The boron content of the thin plate thus prepared was measured and was found to be 0.0069 % by weight. It is clear from this result that boron does not dissipate during the above plastic-working operations.

COMPARATIVE EXAMPLE 3

There was prepared a cobalt-based heat resistant alloy ingot which contained 50 ppm by weight of boron. This ingot was subjected to breakdown-forging at a temperature of 1,250°C to produce a billet of 10 mm in diameter. Thereafter, the billet was held at a temperature of 1,180°C for 30 minutes. Subsequently, the annealing by water cooling, the acid-washing and the cold drawing were repeatedly carried out thereon at least twice. Finally, the member was held at a temperature of 1,200°C for one hour, and the annealing by water cooling, the acid-washing and the cold drawing were successively carried out to produce a wire member of 1.6 mm in diameter.
Then, the boron content of the wire member thus produced was measured, and was found to be 5 ppm by weight. This means that 48 ppm by weight of boron disappeared from the alloy when working the ingot into the wire member.

Claims

1. A method for plastic-working a heat-resistant alloy containing boron, said alloy being in the form of an ingot, comprising the steps of:

(a) subjecting the ingot of said alloy to hot working to produce a blank material; and

(b) subsequently carrying out annealing, acid-washing and cold working on the hot-worked blank material to provide a worked product,
characterized in that said hot working and said annealing are carried out at a temperature ranging from 1,000°C to 1,150°C.

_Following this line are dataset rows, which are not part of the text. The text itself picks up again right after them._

Relaxed structures from a DFT study of Ti(NH3) adsorbed on N/Ti-terminated TiN(100)

They can include metastable forms and reference structures, such as a clean host or a free molecule. Learned potentials proposed many of the starting structures, and made any amorphous part.

A slab (H3N49Ti49), relaxed in rev-vdW-DF2 with the first 48 atoms held:
101
Lattice="10.7848 0 0 -4.148 9.9552 0 0 0 25" pbc="T T F"
N 0.01 0 6
Ti 2.084 0.415 6
N 4.158 0.83 6
Ti 6.232 1.244 6
N 8.306 1.659 6
Ti -0.405 2.074 6
N 1.669 2.489 6
Ti 3.743 2.904 6
N 5.817 3.318 6
Ti 7.891 3.733 6
N -0.82 4.148 6
Ti 1.254 4.563 6
N 3.328 4.978 6
Ti 5.402 5.392 6
N 7.476 5.807 6
Ti -1.234 6.222 6
N 0.84 6.637 6
Ti 2.914 7.052 6
N 4.988 7.466 6
Ti 7.062 7.881 6
N -1.649 8.296 6
Ti 0.425 8.711 6
N 2.499 9.126 6
Ti 4.573 9.54 6
Ti 0.01 0 8.115
N 2.084 0.415 8.115
Ti 4.158 0.83 8.115
N 6.232 1.244 8.115
Ti 8.306 1.659 8.115
N -0.405 2.074 8.115
Ti 1.669 2.489 8.115
N 3.743 2.904 8.115
Ti 5.817 3.318 8.115
N 7.891 3.733 8.115
Ti -0.82 4.148 8.115
N 1.254 4.563 8.115
Ti 3.328 4.978 8.115
N 5.402 5.392 8.115
Ti 7.476 5.807 8.115
N -1.234 6.222 8.115
Ti 0.84 6.637 8.115
N 2.914 7.052 8.115
Ti 4.988 7.466 8.115
N 7.062 7.881 8.115
Ti -1.649 8.296 8.115
N 0.425 8.711 8.115
Ti 2.499 9.126 8.115
N 4.573 9.54 8.115
Ti 2.08 0.411 10.205
N 4.171 0.821 10.232
Ti 6.252 1.245 10.214
N 1.677 2.483 10.216
Ti 3.746 2.909 10.204
N 5.817 3.318 10.234
Ti 7.889 3.728 10.204
N -0.828 4.154 10.215
Ti 5.383 5.391 10.213
N 7.463 5.816 10.232
Ti -1.23 6.227 10.204
Ti 2.903 7.037 10.224
N 4.981 7.47 10.241
Ti 7.055 7.9 10.214
N -1.649 8.296 10.234
Ti 0.431 8.693 10.213
N 2.505 9.121 10.241
Ti 4.583 9.555 10.225
N 0.014 0.012 10.259
N 8.316 1.668 10.259
Ti -0.391 2.094 10.311
Ti 1.239 4.54 10.312
N 3.318 4.969 10.261
N 0.836 6.624 10.261
Ti 4.218 0.789 12.221
Ti 1.847 2.373 12.241
Ti 5.817 3.319 12.223
Ti -0.995 4.268 12.24
Ti 7.416 5.848 12.221
Ti 4.969 7.479 12.235
Ti -1.649 8.296 12.223
Ti 2.517 9.114 12.235
Ti 8.267 1.646 12.26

2. A plastic-working method as defined in claim 1, wherein said alloy is a nickel-based alloy which contains 0.04 % to 0.25 % by weight of carbon, 20.0 % to 25.0 % of chromium, 8.0 % to 10.0 % by weight of molybdenum and 0.001 % to 0.1 % by weight of boron as indispensable constituents, and wherein said hot working and said annealing are carried out at a temperature ranging from 1,000°C to 1,125°C.

3. A plastic-working method as defined in claim 2, further comprising subjecting the product processed in said step (b) to a final heat treatment, said final heat treatment being carried out at a temperature ranging from 1,000°C to 1,125°C.

4. A plastic-working method as defined in claim 1, wherein said alloy is a nickel-based alloy which contains 0.02 % to 0.25 % by weight of carbon, 10.0 % to 25.0 % of chromium, 10.0 % to 25.0 % by weight of tungsten and 0.001 % to 0.1 % by weight of boron as indispensable constituents.

5. A plastic-working method as defined in claim 1, wherein said alloy is a cobalt-based alloy which contains 0.02 % to 0.25 % by weight of carbon, 18.0 % to 25.0 % of chromium, 13.0 % to 17.0 % by weight of tungsten and 0.001 % to 0.1 % by weight of boron as indispensable constituents.

6. A plastic-working method as defined in claim 1, further comprising subjecting the product processed in said step (b) to a final heat treatment, said final heat treatment being carried out at a temperature ranging from 1,000°C to 1,150°C.